4. Upon execution of this Agreement, Xxxxxx acknowledges that he
has resigned as the Controller and Chief Accounting Officer of DSPG effective
as of October 31, 1996, and confirms that he has resigned as the Controller
and Chief Accounting Officer of DSPG, notwithstanding any right to revoke
other terms of this Agreement concerning his employment as set forth herein.
5. Subject to the terms and conditions of this Agreement, Xxxxxx
hereby agrees that he is entitled to no further severance or bonus from DSPG
and agrees that the compensation to be paid hereunder is greater than the
compensation and/or severance, if any, to which Xxxxxx was entitled.
Notwithstanding the foregoing, on, or before, January 31, 1997, DSPG shall
pay to Xxxxxx his annual bonus of $22,800, subject to applicable withholding
taxes, deductions, etc., as contemplated in Xxxxxx'x offer of employment from
DSPG dated December 10, 1993. Such bonus shall be paid to Xxxxxx even if
Xxxxxx shall terminate employment with DSPG prior to January 31, 1997.

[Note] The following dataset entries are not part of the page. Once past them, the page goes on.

We ran BEEF-vdW on Br substituting for Cl (next to 3 K, 1 Rb and 2 Tl) in RbK2TlCl4 (space group P2/m) (1 in 16) (remark: doubtful: it includes the strain energy of another functional's geometry) and found that its substitution energy E<sub>sub</sub> is 0.32 eV.
We ran DD-r²SCANH on Rh substituting for Si in Lu<sub>2</sub>Si<sub>2</sub>O<sub>7</sub> (space group C2/m, #12) (25% Rh) and found that its calculated largest gap near E<sub>F</sub> is 4.505 eV, its calculated E<sub>gap</sub> (HOMO-LUMO) is 4.505 eV, its net spin magnetic moment per cell is 1 μB and its largest atomic spin magnetic moment is 0.539 μB. In the lab, undoped Lu2Si2O7 (C2/m) shows an optical gap of 7.15 eV (10 K, exciton peak in synchrotron VUV luminescence excitation).
We ran SCAN on PbZrO3 (space group R-3c) and found that its median of the energy distribution of optical transitions is 6.401 eV.
When the (11-20) surface of Nb3VN4 (space group P3m1) (7.8 Å film) is calculated with DFT-LDA, the E<sub>vac</sub> − E<sub>F</sub> is 4.10 eV.
We ran DFT (PBEsol) on the (0 0 1) face of orthorhombic KCN (space group Pmmn, #59) (15.8 Å film) and found that its specific surface energy is 0.32 J m⁻².
When V<sub>6</sub>RhNi (space group Pm-3, #200) is calculated with PET-OMat-S (machine-learned potential), the shear modulus (VRH average) is 90.14 GPa, the modulus of elasticity (Hill average) is 234.3 GPa, the C<sub>11</sub> is 365.0 GPa, the C<sub>12</sub> is 110.2 GPa, the C<sub>44</sub> is 71.29 GPa and the Voigt-Reuss-Hill Poisson ratio ν<sub>VRH</sub> is 0.300.
We ran PBEsol+DMFT on YMnPt<sub>6</sub> (space group P4/mmm, #123) and found that its long-time d-shell moment in the paramagnet (maximum over sites) is 4.085 μB and its max. instantaneous d moment is 4.174 μB.
When the (11-20) face of PtAuAg<sub>2</sub> (space group P-6m2, #187) (7.0 Å film) is calculated with DFT-LDA, the density of states N(E) averaged over approximately E<sub>F</sub> ± 0.2 eV is 0.400 states/eV per atom.
We ran r²SCAN-L on A15 Cr3Rh (space group Pm-3n) and found that its density of states N(E) averaged over approximately E<sub>F</sub> ± 0.4 eV is 1.473 states/eV per atom.
We ran DFT (r2SCAN) on the (0 0 1) face of CoGe (space group Pnma, #62) (9.1 Å film) and found that its average nearest-neighbour interatomic distance is 2.312 angstrom, its separation of the film's two opposite outermost atomic planes is 7.999 angstrom and its smallest interatomic separation is 2.295 angstrom.
We ran DFT (r2SCAN) on the (110) surface of Zr5RuFe4 (space group P4/mmm) (8.9 Å film) and found that its density of states N(E) averaged over approximately E<sub>F</sub> ± 0.2 eV is 0.870 states/eV per atom, its spin polarization near the Fermi level is -39.37 % and its largest atomic spin magnetic moment is 2.605 μB.
When the (1 0 0) face of BaLaNO (space group Pca2<sub>1</sub>, #29) (11.1 Å film) is calculated with r²SCAN+D3(BJ), the calculated minimum vertical band gap is 1.044 eV.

First-principles data

Calculations on the (001) surface of HfTiO4 (P21) (15.1 Å film) with PBEsol yield an ionisation energy of 4.43 eV.

With HSE06, we obtain for the potassium trichlorocadmate(010) surface (Pnma, #62) (slab thickness = 4.1 Å) an ionisation energy of 8.52 eV.

With PBE, we obtain for the (001) surface of PdAs2 (Pa-3) (6.1 Å film) an ionisation energy of 4.84 eV.

With PBE, we obtain for the indium orthovanadate-V(010) surface (slab thickness = 11.5 Å) an ionisation energy of 6.92 eV.

Calculations on the InAlP2(010) surface (Pmc21, #26) (slab thickness = 20.8 Å) with PBEsol yield an ionisation energy of 5.34 eV.

Calculations on the scandium sesquioxide(0001) surface (R-3c, #167) (slab thickness = 7.1 Å) with LDA yield an ionisation energy of 8.67 eV.

Calculations on a 2D form of indium(II) sulfide (P63/mmc, #194) (layer count 1) with PBE0@PBE yield an ionisation energy of 7.23 eV.

With PBE, we obtain for the zinc-blende hafnium(IV) carbide(110) surface (slab thickness = 7.1 Å) an ionisation energy of 3.33 eV.

With PBE, we obtain for the zinc-blende aluminum monophosphide(110) surface (slab thickness = 11.6 Å) an ionisation energy of 5.77 eV.

When CsCl (Pm-3m) is measured, the ionisation energy is 7.71 eV (photoelectric threshold). Calculations on the rock-salt caesium chloride(001) surface (slab thickness = 10.3 Å) with PBE+D3(BJ) yield an ionisation energy of 5.66 eV.

With LDA, we obtain for a slab model of the (001) surface of yttrium(III) nitride (thickness: approx. 15 Å) an ionisation energy of 3.55 eV.

With PBEsol, we obtain for a slab model of the (110) surface of cadmium monosulfide (thickness: approx. 10 Å) an ionisation energy of 5.95 eV.

With optB86b-vdW, we obtain for a 2D form of Bi2OS2 (P4/nmm, #129) (2L) an ionisation energy of 5.18 eV.

Calculations on the Ga2Al3Sb5(100) surface (Imm2, #44) (slab thickness = 6.5 Å) with SCAN yield an ionisation energy of 4.97 eV.

Calculations on the ZrSiC2(11-20) surface (P3m1, #156) (slab thickness = 8.2 Å) with r²SCAN (remark: doubtful: the cells may differ in a second way, such as a distortion that only some of them made, so their differences needn't come from the stated change) yield an ionisation energy of 3.56 eV.

Calculations on the ScGaN2(10-10) surface (R-3m, #166) (slab thickness = 3.6 Å) with optB88-vdW yield an ionisation energy of 4.66 eV.

Calculations on the Al2NP(11-20) surface (R3m, #160) (slab thickness = 6.9 Å) with PW91 yield an ionisation energy of 5.19 eV.

Calculations on a 2D form of Ga2TeSe (R3m, #160) (3L) with HSE06@PBE (remark: doubtful) yield an ionisation energy of 4.80 eV.

With HSE06@PBE, we obtain for a sheet of Ga8Se7S (Cm) (2 layers) (remark: doubtful) an ionisation energy of 5.84 eV.

Calculations on the (100) surface of SrLaGaO4 (I4mm) (3.8 Å film) with PBE yield an ionisation energy of 4.37 eV.

With r²SCAN, we obtain for the elemental silicon(110) surface (H-passivated thin film, t = 17.4 Å) an ionisation energy of 4.80 eV.

Calculations on the (100) surface of BiTaTe4 (Pmn21) (7.8 Å film) with PBEsol yield an ionisation energy of 4.83 eV.

Calculations on a slab model of the (11-20) surface of KO3Br (approx. thickness 12 Å, Se instead of the outermost O) with PBEsol+D3 yield an ionisation energy of 5.67 eV.

Calculations on the NaLiS2(010) surface (C2/m, #12) (slab thickness = 11.4 Å) with PBEsol yield an ionisation energy of 4.74 eV.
r²SCAN predicts that SnNa2Se3 (space group C2/m, #12) has a net magnetic moment of 0.0 μB per atom.
r²SCAN gives SrMnP2 (space group Amm2) a net magnetic moment of 0.0 μB per atom.
r²SCAN predicts that Ru7Sc4SiAs5 (space group Amm2, #38) has a net magnetic moment of 0.0 μB per atom.
r2SCAN+rVV10 predicts that Ag2CrS3 (space group Cmc21) has a net magnetic moment of 0.3 μB per atom.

First-principles data

IrY₈Zn₂ in No. 2, neutral Y(Zn), 33-site supercell; HSE12; D(E) averaged from about 0.4 eV below to about 0.4 eV above EF: 0.559 states/eV per atom
Al₂GaY₈ in No. 2, neutral Alᵢ, 33-site supercell; r2SCAN; max. displacement of host atoms: 0.850 Å
CdSbTl, (010) slab, ~10 Å thick; HSE06 (remark: doubtful: this k-mesh is coarse for a metal); ionization energy: 4.2 eV
Hf₃S₂SeTaTe₅ in No. 6; LDA (remark: doubtful: it includes the strain energy of another functional's geometry); enthalpy of formation: -0.9 eV per atom
Mo₅Ni₄Ru₆Ta in No. 42; r2SCAN+rVV10; D(E) averaged from about 0.4 eV below to about 0.4 eV above EF: 0.806 states/eV per atom
Sc6GeS5 in C2/m; r2SCAN+SOC; enthalpy of formation: -2.0 eV per atom
V2Se3SH2 in Pm; HSE12 (remark: doubtful: it includes the strain energy of another functional's geometry); energy of mixing ΔE_mix (reference states: VSe₂H and VS₂H, both in space group R3m): -0.601 meV/atom
Se₄TeZr in No. 12, neutral V(Zr), relative to the pure elements, supercell of 36 atoms; rVV10 (remark: doubtful: the cell, or its vacuum, may be too small for this result); defect formation energy: 5.7 eV
Cd₃Mg₂Se₂Te₃ in No. 44; r2SCAN; enthalpy of formation: -0.8 eV per atom
Ca₃Sn₁₀Sr₃ in No. 5; SCAN+rVV10 (remark: doubtful: it includes the strain energy of another functional's geometry); energy of mixing ΔE_mix (reference states: Sr₃Sn₅ and Ca₃Sn₅, both in space group Cmcm): 16.00 meV/atom
Mo₂NbW in No. 216, Zr(W), 1 of 8 replaced; BEEF-vdW; D(E) averaged from about 0.4 eV below to about 0.4 eV above EF: 0.556 states/eV per atom
PdIn, (001) film, about 10 Å thick; HSE12s; theoretical Eg: 0.0 eV
InNbZr₂ in No. 123; LDA (VWN); theoretical Eg: 0.0 eV
Ba, (0001) slab, around 14 angstroms thick, outermost barium swapped out for strontium; HSE06; WF: 2.4 eV
FOV in No. 92, (001) slab, 4.6 Å slab; r2SCAN; ionization energy: 3.6 eV
HfSi₈Ti₂Zr in No. 6, Ta(Ti) (site 1 of 2), 1 of 4 replaced; rev-vdW-DF2; D(E) averaged from about 0.4 eV below to about 0.4 eV above EF: 0.338 states/eV per atom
Calculated properties

Task: estimate the PBE0-D3(BJ)//ωB97X-D3(BJ) result for the gas-phase dissociative ionization e⁻ + tBuNH2 → CH3C(CH2)(CH3)NH2⁺ (rearranged) + H + 2 e⁻ (parent molecule: tert-butylamine).
Answer: thermochemical threshold energy at 0 K 9.01 eV

Task: estimate the DFT (LDA) result for wurtzite AlN with Zn on 4.17% of the cation sites and Hf on 4.17% of the cation sites (stress-free, one quasi-random Al44Zn2Hf2N48 cell).
Answer: longitudinal sound speed along c at open circuit 9.80 km/s

Q: What does DFT-HSE06 give for one F atom replacing one O atom in amorphous In-Ga oxide (In:Ga atomic ratio 1:5) (on a threefold-coordinated O site with Ga (1.87, 1.94 Å) and In (2.16 Å) neighbors in the pristine host) (remark: a learned potential made the glass; not checked against measurements; one site in one model)?
A: The transition level below conduction band (+1/-1) is 0.14 eV.

Q: What does DFT-r2SCAN give for HfO2 (polar orthorhombic Pca2₁) doped with Y on 6.25% of the cation sublattice and charge-balanced by vacancies on 1.56% of O sites (σ = 0, Hf30Y2O63 SQS (one configuration), homogeneous P reversal through P4_2/nmc) (remark: not checked against measurements; the tetragonal structure is distorted)?
A: The switching barrier is 66.1 meV per formula unit and the energy of the reversed state relative to the start, with the dopants left in place is 17.5 meV per formula unit.

Task: estimate the PBEsol + dilute-defect thermodynamics result for a vacant aluminum site (VAl) in gold dialuminide (AuAl2) (Fm-3m) (remark: the same calculation in r2SCAN missed its lab check on diffusion in compounds).
Answer: effective (Arrhenius) formation energy at 300 °C (stoichiometric crystal) 1.62 eV, effective (Arrhenius) formation energy at 300 °C (0.2 at.% excess Al) 2.05 eV and effective (Arrhenius) formation energy at 300 °C (0.2 at.% excess Au) 1.16 eV

Task: estimate the ωB97X-D3(BJ) result for the gas-phase addition WOF4 + SiH4 → W(SiH3)(OH)F4.
Answer: H-Si distance (broken bond, in the product) 3.78 Å, H-Si Mayer bond order (broken bond, in the product) 0.00, W-Si distance (new bond in the product) 2.56 Å, W-Si Mayer bond order (new bond in the product) 0.97, H-O distance (new bond in the product) 0.97 Å and H-O Mayer bond order (new bond in the product) 0.93

Q: What does PBEsol on HSE06 geometries give for the carbon–vacancy complex (CN–VN) in w-aluminium nitride (charge +1, spin 1/2, about Cs symmetry, nucleus: Al with 3 N at 1.83 to 1.85 Å, with the most spin, mean of 2 alike)?
A: The quadrupole coupling eQVzz/h of ²⁷Al is 21.9 MHz and the net spin on the atom (in its Voronoi cell) is 0.182 electrons.

Q: What does DFT-r2SCAN give for SnO2 (P42/mnm) with W on 6.25% of the Sn sites (1.7×10²¹ cm⁻³) (periodic array of neutral dopants, at the undoped r2SCAN lattice, no spin-orbit coupling) (remark: not checked against measurements; dopant states pin the Fermi level, so the carrier count is an estimate)?
A: The mean energy of the lowest majority-spin W d level in the conduction band (above the valence band edge) is 3.04 eV, the bottom of the lowest majority-spin W d level in the conduction band (above the valence band edge) is 2.96 eV, the top of the lowest majority-spin W d level in the conduction band (above the valence band edge) is 3.14 eV, the filling of the lowest majority-spin W d level in the conduction band is 49 % and the share on W of the lowest majority-spin W d level in the conduction band is 65 %.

6. Xxxxxx represents that Xxxxxx has had the opportunity to
thoroughly discuss all aspects of this Agreement, including the general
release provisions, with his advisors; has carefully read and understood all
of the provisions of this Agreement; and, that Xxxxxx has voluntarily entered
into this Agreement.
7. Xxxxxx acknowledges that this Agreement was delivered to Xxxxxx
on the Execution Date, and DSPG agreed that Xxxxxx had until the close of
business on December 23, 1996 (21 days later), to consider the Agreement.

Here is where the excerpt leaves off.